The bulls in oil markets have been proven wrong for most of the last two years. Remember the forecasts of $200 and even $300 per barrel prices following Russia’s invasion of Ukraine in 2022?? For this year, we are seeing downward revisions to oil price forecasts compared to only a few months ago but a wide range of expectations can be noted, varying between $75 to $95 per barrel.

What are your projections for the United States oil market in 2024?

The story of the oil industry in the US is simply fascinating and reflects what the private sector can do in a competitive market structure. Many have underestimated that important aspect and have repeatedly predicted the demise of the shale industry, for instance, only to be disappointed over and over again. Unless we see an adverse change in legislation and government policy with an immediate impact on the sector, which is unlikely, we expect the industry to remain in good shape. Although oil production growth may decelerate this year, the US oil industry will continue to flourish and impact markets not only in the US but also globally.

What could inflame the sector and what kind of disruptions do you expect this year?

Risk and price volatility have been a natural feature of the oil industry, right from its inception and the industry should be accustomed to handling them by now. Today, there is no shortage of political and also policy risks that can cause major supply disruptions but experience confirms the agility of the industry to respond to the challenge and the ability of the market to resolve those disruptions – probably much faster today than only a decade ago. Besides, demand is not booming; on the contrary, the macroeconomic environment remains challenging, and China, the growth engine for oil demand, is battling structural economic challenges that are unlikely to dissipate overnight. There is also a significant ‘safety cushion’ in the system – OPEC+ spare capacity is above 5 and 10-year averages. On balance, unless we see a major escalation of the tensions in the Middle East that would cause serious losses of supply, it is hard to see what can ‘inflame’ the sector this year.

How will the conflicts in Europe and the Middle East affect the oil market?

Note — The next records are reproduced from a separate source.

DFT results

Compound & Symmetry & System & Method & Remark & Specific surface energy [J m⁻²] & expt. \\
\hline
Pd5Ni & P4/mmm & (101) surface, 5.3 Å film & HSE & doubtful: it includes the strain energy of another functional's geometry & 1.61 & - \\
orthorhombic In5PAs4 & Imm2, No. 44 & (100) face, film thickness 8.6 Å & GGA-PBEsol & - & 0.57 & - \\
tetragonal intermetallic TiGaAl & I4_1/amd, No. 141 & (001) face, film thickness 12.0 Å & r2SCAN+SOC & - & 1.75 & - \\
tetragonal intermetallic TiPd3Zn2 & P4/mmm, No. 123 & (110) face, film thickness 8.1 Å & PET-OMat-S (machine-learned potential) & - & 1.42 & - \\
rhombohedral sodium mercury fluoride (NaHgF3) & R3c, No. 161 & (11-20) face, film thickness 5.9 Å & LDA & doubtful: it includes the strain energy of another functional's geometry & 0.38 & - \\
hcp Sn & P6_3/mmc, No. 194 & (11-20) face, film thickness 8.4 Å & GGA-PBEsol & - & 0.46 & Sn (I41/amd): mean surface energy = 0.685 J/m² (solid-vapour, at the melting point) \\
tetragonal sodium magnesium tin selenide (Na2MgSnSe4) & I-4, No. 82 & (100) face, film thickness 13.8 Å & LDA & doubtful: it includes the strain energy of another functional's geometry & 0.41 & - \\
monoclinic SrAsH & P2_1/m, No. 11 & (110) face, film thickness 6.3 Å & r2SCAN+D3(BJ)+SOC & doubtful: it includes the strain energy of another functional's geometry & 0.47 & - \\
PtPd4 & I4/m & (110) surface, 8.7 Å film & r²SCAN & - & 1.83 & - \\
monoclinic yttrium platinum silicide (Y2Pt6Si) & C2/m, No. 12 & (100) face, film thickness 9.3 Å & GGA-PBEsol & - & 1.80 & - \\
monoclinic Ti4HfC2N3 & C2/m, No. 12 & (001) face, film thickness 19.3 Å & r2SCAN+SOC & doubtful: it includes the strain energy of another functional's geometry & 2.51 & - \\
tetragonal intermetallic Mg5Ni & P4/mmm, No. 123 & (110) face, film thickness 8.8 Å & HSE & doubtful: it includes the strain energy of another functional's geometry & 0.88 & - \\
C14 V2Zr & - & (10-10) face, film thickness 4.5 Å & vdW-DF2 & doubtful: it includes the strain energy of another functional's geometry & 1.86 & - \\
Al2SiS & I-42d & (110) surface, 15.7 Å film & WC & doubtful: it includes the strain energy of another functional's geometry & 0.81 & - \\
tetragonal strontium lanthanum gallium oxide (SrLaGaO4) & I4mm, No. 107 & (100) face, film thickness 5.8 Å & r²SCAN & - & 1.33 & - \\
monoclinic intermetallic V3WCr & C2/m, No. 12 & (001) face, film thickness 17.5 Å & HSE & doubtful: it includes the strain energy of another functional's geometry & 3.08 & - \\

Simulation summary

Calculations on AgHg2GaTe4 (I-42m) with PET-OMat-S (machine-learned potential) yield an elastic constant C44 of 20.87 GPa, a Poisson's ratio (Hill average) of 0.318, a longitudinal speed of sound in a polycrystal of 2.888 km/s, a transverse speed of sound in a polycrystal of 1.492 km/s and an elastic Debye temperature of 153.2 K.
Calculated properties

Formula & System & Method & Remark & Minimum segregation energy over all sites, relative to a substitutional site in bulk Ru (negative if bound) [eV] \\
\hline
Ta at the (20-21)[1-210] symmetric tilt grain boundary in hcp Ru & one solute atom per 0.72 nm² & r²SCAN & this method missed its lab check & -0.54 \\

Task: estimate the G₀W₀@HSE06 result for stannite Cu2ZnSiTe4 in I-42m (start: HSE06).
Answer: smallest vertical gap relative to the band gap Eg, both from HSE06-based G₀W₀ 0.02 eV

Calculated properties

According to hybrid DFT (HSE06), Li₂SiO₃ (lithium metasilicate) (No. 36) has a lattice thermal conductivity κa at 300 K (Boltzmann transport, HSE06 hybrid functional) of 9.68 W m⁻¹ K⁻¹, a lattice contribution to the thermal conductivity along b at 300 K (Boltzmann transport, HSE06 hybrid functional) of 10.92 W m⁻¹ K⁻¹, a c-axis κl at T = 300 K obtained by solving the BTE at the HSE06 level of 14.15 W m⁻¹ K⁻¹, a phonon mean free path at 50% cumulative lattice thermal conductivity at 300 K (BTE, HSE06) of 40.1 nm, an average lattice thermal conductivity without isotope scattering at 300 K from the Boltzmann transport equation using HSE06 of 11.73 W m⁻¹ K⁻¹ and a four-phonon scattering rate normalized to the total rate for heat-carrying phonons at 300 K (BTE at the HSE06 level) of 7.3 %.
At the hybrid DFT (HSE06) level, HgMg₄Se₅ (No. 160) shows a lattice thermal conductivity κa at 300 K (Boltzmann transport, HSE06 hybrid functional) of 6.48 W m⁻¹ K⁻¹, a lattice contribution to the thermal conductivity along b at 300 K (Boltzmann transport, HSE06 hybrid functional) of 6.48 W m⁻¹ K⁻¹, a c-axis κl at T = 300 K obtained by solving the BTE at the HSE06 level of 1.66 W m⁻¹ K⁻¹, a phonon mean free path at 50% cumulative lattice thermal conductivity at 300 K (BTE, HSE06) of 31.4 nm, an average lattice thermal conductivity without isotope scattering at 300 K from the Boltzmann transport equation using HSE06 of 5.12 W m⁻¹ K⁻¹ and a four-phonon scattering rate normalized to the total rate for heat-carrying phonons at 300 K (BTE at the HSE06 level) of 22.0 %.
According to hybrid DFT (HSE06), Zn2SiO4-III (Pnma) has a lattice thermal conductivity κa at 300 K (Boltzmann transport, HSE06 hybrid functional) of 11.09 W m⁻¹ K⁻¹, a lattice contribution to the thermal conductivity along b at 300 K (Boltzmann transport, HSE06 hybrid functional) of 15.36 W m⁻¹ K⁻¹, a c-axis κl at T = 300 K obtained by solving the BTE at the HSE06 level of 14.53 W m⁻¹ K⁻¹, a phonon mean free path at 50% cumulative lattice thermal conductivity at 300 K (BTE, HSE06) of 150.8 nm, an average lattice thermal conductivity without isotope scattering at 300 K from the Boltzmann transport equation using HSE06 of 14.11 W m⁻¹ K⁻¹ and a four-phonon scattering rate normalized to the total rate for heat-carrying phonons at 300 K (BTE at the HSE06 level) of 9.3 %.
At the hybrid DFT (HSE06) level, PaDyO₄ (No. 123) shows a lattice thermal conductivity κa at 300 K (Boltzmann transport, HSE06 hybrid functional) of 11.04 W m⁻¹ K⁻¹, a lattice contribution to the thermal conductivity along b at 300 K (Boltzmann transport, HSE06 hybrid functional) of 11.04 W m⁻¹ K⁻¹, a c-axis κl at T = 300 K obtained by solving the BTE at the HSE06 level of 8.84 W m⁻¹ K⁻¹, a phonon mean free path at 50% cumulative lattice thermal conductivity at 300 K (BTE, HSE06) of 11.0 nm, an average lattice thermal conductivity without isotope scattering at 300 K from the Boltzmann transport equation using HSE06 of 10.32 W m⁻¹ K⁻¹ and a four-phonon scattering rate normalized to the total rate for heat-carrying phonons at 300 K (BTE at the HSE06 level) of 4.1 %.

DFT results

Calculations on Cd3TeS2 in Cmc21 with HSE yield a computed direct band gap of 1.90 eV, a computed band gap including spin-orbit coupling of 1.74 eV, a volumetric mass density of 5.15 g/cm³ and an energy relative to competing phases of 19 meV per atom.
- pristine Ru(0001), reaction Ru(tmm)(CO)3 → C7H5O3Ru* + H* (by C-H scission; Ru(tmm)(CO)3 = tricarbonyl(trimethylenemethane)ruthenium) at a full inhibitor layer of HCOOH (bound by HCOOH → CHO2* + ½ H2; 7.6 per nm²), less one molecule per cell,, in-plane cell area 1.57 nm²: r²SCAN+rVV10 (remark: not checked against measurements; the inhibitors move aside, over an unknown barrier) adsorbed-product state energy with respect to the isolated reactants 0.75 eV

Calculated properties

Within r²SCAN, Ge1 Mn2 W1 (P4/mmm) is found to have an average DOS within approximately ±0.2 eV of the Fermi level of 0.305 states/eV per atom and an avg. Fermi velocity v_F of 4.219 10⁵ m/s. Within r²SCAN, famatinite Cu3SbS4 (uniaxial [001] strain of +0.5%) is found to have an average DOS within approximately ±0.2 eV of the Fermi level of 0.141 states/eV per atom, a strain energy per atom of 0.064 meV/atom and a uniaxial stress σ (positive in tension) of 0.238 GPa. H6 Ni1 Sb1 (R-3) (under 3 GPa) was studied in LDA, where its average DOS within approximately ±0.2 eV of the Fermi level equals 0.200 states/eV per atom. Within r²SCAN, Bi2 Cr2 Ra1 (I4/mmm) is found to have an average DOS within approximately ±0.2 eV of the Fermi level of 0.488 states/eV per atom and a maximum atom-resolved spin moment of 3.983 μ_B. S2 Se4 Ta1 Ti2 (P3m1) was studied in r²SCAN+D3(BJ), where its average DOS within approximately ±0.2 eV of the Fermi level equals 0.328 states/eV per atom. PtSeTe (P3m1) was studied in HSE06, where its average DOS within approximately ±0.2 eV of the Fermi level equals 0.341 states/eV per atom. Within HISS, CrPt4Ni3 (I4/mmm) (-2.4% uniaxial strain along [001]) is found to have an average DOS within approximately ±0.2 eV of the Fermi level of 0.274 states/eV per atom, a spin polarization near E_F of -43.42 % and a maximum atom-resolved spin moment of 3.107 μ_B. Fe1 Ta1 Ti2 (P4/mmm) was studied in HSE06, where its average DOS within approximately ±0.2 eV of the Fermi level equals 0.481 states/eV per atom and its avg. Fermi velocity v_F equals 5.030 10⁵ m/s. HgCu5 (Amm2) was studied in r²SCAN, where its average DOS within approximately ±0.2 eV of the Fermi level equals 0.271 states/eV per atom and its total energy with respect to the P-62m structure equals 32.52 meV/atom. Al2 Co3 (P4/mmm) was studied in r²SCAN, where its average DOS within approximately ±0.2 eV of the Fermi level equals 0.497 states/eV per atom and its maximum atom-resolved spin moment equals 2.099 μ_B. Within WC, HfRh4Cu2Si (P4/mmm) is found to have an average DOS within approximately ±0.2 eV of the Fermi level of 0.571 states/eV per atom. Within WC, Ag1 Al1 Sr2 (P2_1/m) is found to have an average DOS within approximately ±0.2 eV of the Fermi level of 0.776 states/eV per atom. B2 Co1 Fe2 (Immm) was studied in GGA-PBEsol, where its average DOS within approximately ±0.2 eV of the Fermi level equals 0.764 states/eV per atom, its spin polarization near E_F equals -23.53 %, its maximum atom-resolved spin moment equals 1.667 μ_B, its MAE per atom (> 0 for easy axis) equals -0.053 meV/atom, its magnetocrystalline anisotropy constant K (K > 0 for an easy axis) equals -1.018 MJ/m³ and its orbital moment of the most magnetic element equals 0.033 μ_B. hexagonal ZrRuP ((11-20) biaxial strain, ε = -0.5%) was studied in LDA (remark: doubtful: the average over energy may be far from the value at the Fermi level itself, and can even change the other way), where its average DOS within approximately ±0.2 eV of the Fermi level equals 0.641 states/eV per atom. Li6 Ti1 Y2 (P6/mmm) was studied in HISS, where its average DOS within approximately ±0.2 eV of the Fermi level equals 0.544 states/eV per atom, its spin polarization near E_F equals 11.06 % and its maximum atom-resolved spin moment equals 2.339 μ_B. Within MVS, In1 N2 S1 Ti4 (P-6m2) (+2.4% (11-20) biaxial strain, out-of-plane dimension fixed) is found to have an average DOS within approximately ±0.2 eV of the Fermi level of 0.548 states/eV per atom.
{"compound": "monoclinic TlV3O6(001) surface", "space_group": "No. 11", "method": "r2SCAN", "E_vac − E_VBM [eV]": 3.98}
{"compound": "trigonal Mg2P7Br(0001) surface", "space_group": "No. 162", "method": "r2SCAN", "E_vac − E_VBM [eV]": 6.13}
{"compound": "orthorhombic ordered AlSb0.5As0.5(110) surface", "space_group": "No. 31", "method": "r2SCAN", "E_vac − E_VBM [eV]": 5.31}
{"compound": "triclinic Sb(SeO3)F3(010) surface", "space_group": "No. 2", "method": "r²SCAN+rVV10", "E_vac − E_VBM [eV]": 8.53}
{"compound": "monoclinic indium molybdate (In2Mo3O12)", "space_group": "No. 15", "system": "(010)-oriented surface", "method": "r2SCAN", "E_vac − E_VBM [eV]": 8.50}
{"compound": "K2Cu2ThS4", "space_group": "C2/m", "system": "(001) surface", "method": "r2SCAN", "E_vac − E_VBM [eV]": 1.97}
{"compound": "rhombohedral ordered Ba0.5Ca0.5Te(10-14) surface", "space_group": "No. 166", "method": "r²SCAN+rVV10", "E_vac − E_VBM [eV]": 4.60}
{"compound": "Be2InPN4", "space_group": "I-42m", "system": "(102) surface", "method": "r²SCAN+rVV10", "E_vac − E_VBM [eV]": 5.48}
{"compound": "orthorhombic Lu2HfSnS6(100) surface", "space_group": "No. 43", "method": "r²SCAN+rVV10", "E_vac − E_VBM [eV]": 4.88}
{"compound": "Cu2CdSiS4", "space_group": "Pmn21", "system": "(010) surface", "method": "r²SCAN+rVV10", "E_vac − E_VBM [eV]": 5.32}
{"compound": "monoclinic Sc4Zr9S24(001) surface", "space_group": "No. 12", "method": "r²SCAN+rVV10", "E_vac − E_VBM [eV]": 6.14}
{"compound": "ZnNi9O10", "space_group": "P-1", "system": "(2-21) surface", "method": "r²SCAN+U", "E_vac − E_VBM [eV]": 5.15}
{"compound": "wurtzite aluminum phosphide(10-10) surface", "space_group": "No. 186", "method": "r2SCAN", "E_vac − E_VBM [eV]": 5.90}
{"compound": "rhombohedral indium monoselenide (InSe)", "space_group": "No. 166", "system": "(0001)-oriented surface", "method": "r2SCAN", "E_vac − E_VBM [eV]": 6.05}
{"compound": "monoclinic MnGaO3(100) surface", "space_group": "No. 12", "method": "r2SCAN", "E_vac − E_VBM [eV]": 5.72}
{"compound": "monoclinic Ca2AgReO6(010) surface", "space_group": "No. 14", "method": "r2SCAN", "E_vac − E_VBM [eV]": 5.59}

Computed values

formula	space group	case	method	volume [Å³ per atom]	measured
TiMnTe4	P-3m1, #164	-	BEEF-vdW	28.2	-
A-type yttrium oxide	P-3m1, #164	-2.4% uniaxial strain along [1-100]	HSE06	13.4	unstrained Y2O3 (Ia-3): volume 14.87 Å³/atom (diffraction)
Ga4N2PAs	Cm, #8	-	MACE-MPA-0 (machine-learned potential)	16.7	-
B8 aluminum arsenide	-	+2% biaxial strain in the (0001) plane	LDA	18.2	unstrained AlAs (F-43m): volume 22.67 Å³/atom (diffraction)
Al2STe2	Imm2, #44	-	r2SCAN	29.6	-
Sc3RuIr2Al3	P-62m, #189	-1.2% uniaxial strain along [0001]	r2SCAN	16.6	-
Ca2Ni2O5	P4/mmm, #123	+2.4% biaxial strain in the (110) plane	HSE06	11.3	-
C4H6N2S2Ge	Pmmn, #59	-	r²SCAN+D3(BJ)	13.1	-
MgZn6S6Se	R3m, #160	at 0.5 GPa	PET-OMat-S (machine-learned potential)	20.9	-
layered perovskite Sr2VO4	-	-	r2SCAN	13.1	volume 13.22 Å³/atom (diffraction)
Cd6SSeTe4	P-3m1, #164	-	vdW-DF2	29.6	-
WGeO4	P4/mmm, #123	at 6 GPa	PBEsol	9.3	-
InTe2	P-3m1	-	MACE-MPA-0 (machine-learned potential)	30.8	-
TiCr5In2	P-4m2, #115	-	r2SCAN	14.3	-
MgTiAg4	Cmmm, #65	+1.5% uniaxial strain along [100]	PBEsol	16.8	-
monoclinic strontium carbide	-	-	r2SCAN	19.3	volume 19.25 Å³/atom (diffraction)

First-principles data

1. RaSr₄O₅ in C2/m, monoclinic: mBJ calculated energy band gap 4.45 eV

- Sr2YScNi4Zn2 (space group C222): HSE06 calculated band gap 0.00 eV
- LiMgN (lithium magnesium nitride) (space group F-43m): PBEsol atomic volume 10.2 Å3/atom
- φ-AgIn2 (space group I4/mcm), -3% biaxial strain in the (001) plane, other dimensions held: HSE06 (remark: without LO-TO splitting) ω_max(Γ) 188 cm-1
- ordered TiS1.25Te0.75 (space group P3m1), +2.4% [11-20] uniaxial strain: r2SCAN+D3(BJ) near-Fermi-level density of states (DOS, window half-width ≈ 0.4 eV) 0.480 states/eV per atom, E_strained − E_unstrained 3.539 meV atom⁻¹, applied uniaxial stress (σ > 0 for tension) 2.289 GPa
- LaCaSi4 (space group I-4m2), fixed SrCaSi4 cell: HSE06 calculated band gap 0.00 eV
- ordered Hf0.5Ti0.5Ge2 (space group Amm2): PBEsol+DMFT largest long-lived d-shell local moment in the paramagnetic state 0.082 Bohr magnetons, max. instantaneous d moment 1.629 Bohr magnetons, m*/m_band 1.068
- TiZnAl (space group P-6m2), on the lattice of TiZnGa: optPBE-vdW near-Fermi-level density of states (DOS, window half-width ≈ 0.2 eV) 0.487 states/eV per atom, average Fermi velocity 3.365 10⁵ m/s, intraband plasma frequency ωp (isotropic average) 3.189 eV, in-plane Drude plasma frequency 2.044 eV, c-axis unscreened plasma energy 4.707 eV, direction-averaged ρλ 18.33 10⁻¹⁶ Ω m²
- SrPb2Bi (space group P4/mmm), +0.8% biaxial strain in the (110) plane: LDA atomic volume 29.7 Å3/atom
- CaNiLiGa (space group R3m), fixed SrNiLiGa cell: HSE06 calculated band gap 0.00 eV
- ordered SrMg0.5Zn0.5 (space group P4mm): r2SCAN+SOC formation energy per atom -0.03 eV atom⁻¹
- ordered In0.8Ga0.2As (space group Imm2): SevenNet-l3i5 (machine-learned potential) bulk modulus B0 51 GPa
- ordered Mg0.25Hg0.75Te (space group P-43m): r2SCAN50 calculated minimum direct band gap 2.839 eV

Simulation summary

* hexagonal PbZnCs2 (space group P63/mmc): DFT-HSE06 volume 59.2 Å³/atom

Computed values

N(CH3)3* → CH3N(CH2)CH3* + H* on Rh(111) by rev-vdW-DF2 (remark: this method missed its lab check) → activation barrier from the adsorbed reactant 0.70 eV, energy of the transition state relative to the gas-phase reactant -0.63 eV
CH3C(C)CH3* → CH3C(C)CH2* + H* on Ru(10-11) by rev-vdW-DF2 (remark: this method missed its lab check) → activation barrier from the adsorbed reactant 0.28 eV
SiH2F* ⟶ SiHF* + H* at the Si-terminated (011) facet of PtSi (lattice constants b < a < c) by optB88-vdW//rev-vdW-DF2 (remark: the same calculation in rev-vdW-DF2 missed its lab check) → activation barrier from the adsorbed reactant 0.50 eV
CCH2CHCCCH2CHC* → CCHCH2CCCHCHC* + H* on Ir(111) by rev-vdW-DF2 (remark: this method missed its lab check) → activation barrier from the adsorbed reactant 0.94 eV
reaction acac* → CH3C(O)CHC(CH2)O* + H* on Al-terminated θ-CuAl2(001), acac: acetylacetonate by optB88-vdW//rev-vdW-DF2 (remark: the same calculation in rev-vdW-DF2 missed its lab check; the surface itself rearranges) → activation barrier from the adsorbed reactant 1.08 eV
MoO2(NH3)Br* → MoO2(NH2)Br* + H* on the Mo/N-terminated β-Mo2N(001) surface by RPBE//rev-vdW-DF2 → activation barrier from the adsorbed reactant 0.75 eV
reaction Al(CH3CH(CH2)CH3)(CH3)* → Al(CH3CH(CH2)CH3)* + CH3* on Al-terminated γ-TiAl(110) by r²SCAN+rVV10//rev-vdW-DF2 (remark: the same calculation in rev-vdW-DF2 missed its lab check; the slab's lower magnetic state isn't used) → activation barrier from the adsorbed reactant 0.06 eV
CCHCHC* → CCHCC* + H* on Co(0001) by r²SCAN+rVV10//rev-vdW-DF2 (remark: the same calculation in rev-vdW-DF2 missed its lab check; its magnetic state may differ from rev-vdW-DF2's) → activation barrier from the adsorbed reactant 1.19 eV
Computed values

Q: What does r2SCAN+U give for Co4FeLa3O15Sr2 (space group R3m, No. 160)?
A: The Fe 3d electron count per atom (filled states) is 5.6, the normalized first moment of the occupied Fe 3d projected density of states about EF is -6.15 eV, the O 2p electron count per atom (filled states) is 5.0 and the normalized first moment of the occupied O 2p projected density of states about EF is -2.91 eV.

Task: estimate the DFT (r2SCAN) result for CaPd5Sn (space group P4/mmm).
Answer: incompressibility 117 GPa

Task: estimate the r2SCAN+rVV10 result for InLa3Se2 (space group Immm, No. 71).
Answer: wavelength of the dip in R(λ) 390 nm and R at the reflectance dip 22 %

Task: estimate the DFT (r2SCAN) result for AlO16Rh3Sr8 (space group I-42m, No. 121).
Answer: DOS(EF) 0.38 per eV per atom

Q: What does DFT (r2SCAN) give for ordered ScIn0.5Al0.5 (space group P4/mmm, No. 123)?
A: The average imaginary part of the interband relative permittivity (800–2500 nm) is 28.

Task: estimate the DFT (r2SCAN) result for Cr2ScSe6Tl3 (space group C2/m, No. 12).
Answer: E_form -0.94 eV atom⁻¹

Q: What does r2SCAN+rVV10 give for AlK2NaP2 (space group Ibam, No. 72)?
A: The elastic stiffness C11 is 51.4 GPa, the elastic stiffness C12 is 18.0 GPa, the elastic stiffness C13 is 10.8 GPa, the elastic stiffness C22 is 50.7 GPa, the elastic stiffness C23 is 19.5 GPa and the elastic stiffness C33 is 72.4 GPa.

Q: What does r2SCAN+U give for CrCl2 (chromium(II) chloride) (space group Pnnm, No. 58)?
A: The mean atoms-in-molecules (AIM) basin volume for Cr is 12.2 Å^3 and the mean atoms-in-molecules (AIM) basin volume for Cl is 29.0 Å^3.

Q: What does DFT (r2SCAN) give for Ba3Ga3Pd2 (space group Cmcm, No. 63)?
A: The real part of the dielectric function at 633 nm is -4.7 and the optical dielectric constant (imaginary part, 633 nm) is 11.

Task: estimate the DFT (r2SCAN) result for Co2RhTi5Zr2 (space group P4/mbm, No. 127).
Answer: average net Bader charge per Zr atom 0.66 e, average net Bader charge per Ti atom 1.01 e, average net Bader charge per Co atom -2.12 e and average net Bader charge per Rh atom -2.12 e

Task: estimate the DFT (r2SCAN) result for Ba8IrAgAu2 (space group P2/m).
Answer: V/N 47.6 Å3/atom

Task: estimate the DFT (r2SCAN) result for AuCuGa2Y (space group P4/nmm, No. 129).
Answer: principal component of the electric field gradient at the yttrium site 1.96 ×10²¹ V/m², (Vxx − Vyy)/Vzz at the Y site 0.00, principal component of the electric field gradient at the copper site 0.61 ×10²¹ V/m², (Vxx − Vyy)/Vzz at the Cu site 0.00, absolute value of eQV_zz/h at the copper nucleus 3.26 MHz and highest pure quadrupole resonance frequency of copper 1.63 MHz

Since Russia invaded Ukraine in February 2022, the world has experienced mounting geopolitical tensions. These escalated in October last year when Hamas attacked Israel and the subsequent assaults carried out by the Houthis on ships crossing the Red Sea, Western powers’ retaliation on the Iranian-backed militia in Yemen, and Iran’s seizing an American oil tanker in the Gulf of Oman. Yet, oil prices barely took notice, ending 2023 at less than US $78 a barrel (/bl), and struggled to hit US $80/bl in January this year, despite several production cuts made by OPEC+ to prop them up. The IEA which predicted a major supply shock in 2022 following the war in Ukraine has changed its position 180 degrees and now expects a ‘comfortable market’ this year. Supply growth outside OPEC+ and particularly in the US, timid economic growth that is dampening oil demand growth, and historically large spare capacity have all led to the existing market trends. If it wasn’t for OPEC+ cuts, prices would have been at much lower levels.

How acute is the impact of Houthi rebels targeting vessels in the Red Sea?

The Red Sea is an important passage for global trade including oil and LNG, thus any disruptions via this route ought to impact global trade. However, current oil prices do not convey a concerning situation, primarily because no losses of supplies have actually occurred and there are alternatives to the Red Sea even if they require a longer journey. Should the tensions spread to key players in the region and beyond it, then the current situation will change, but those players have not expressed a strong appetite for a bigger conflict, neither within the region nor outside it. This year is a crucial elections year – in fact, the biggest elections year in history; a new major conflict at this critical time is not an attractive proposition for many.

This year, pivotal elections will take place globally. How do you anticipate these political events influencing the oil market?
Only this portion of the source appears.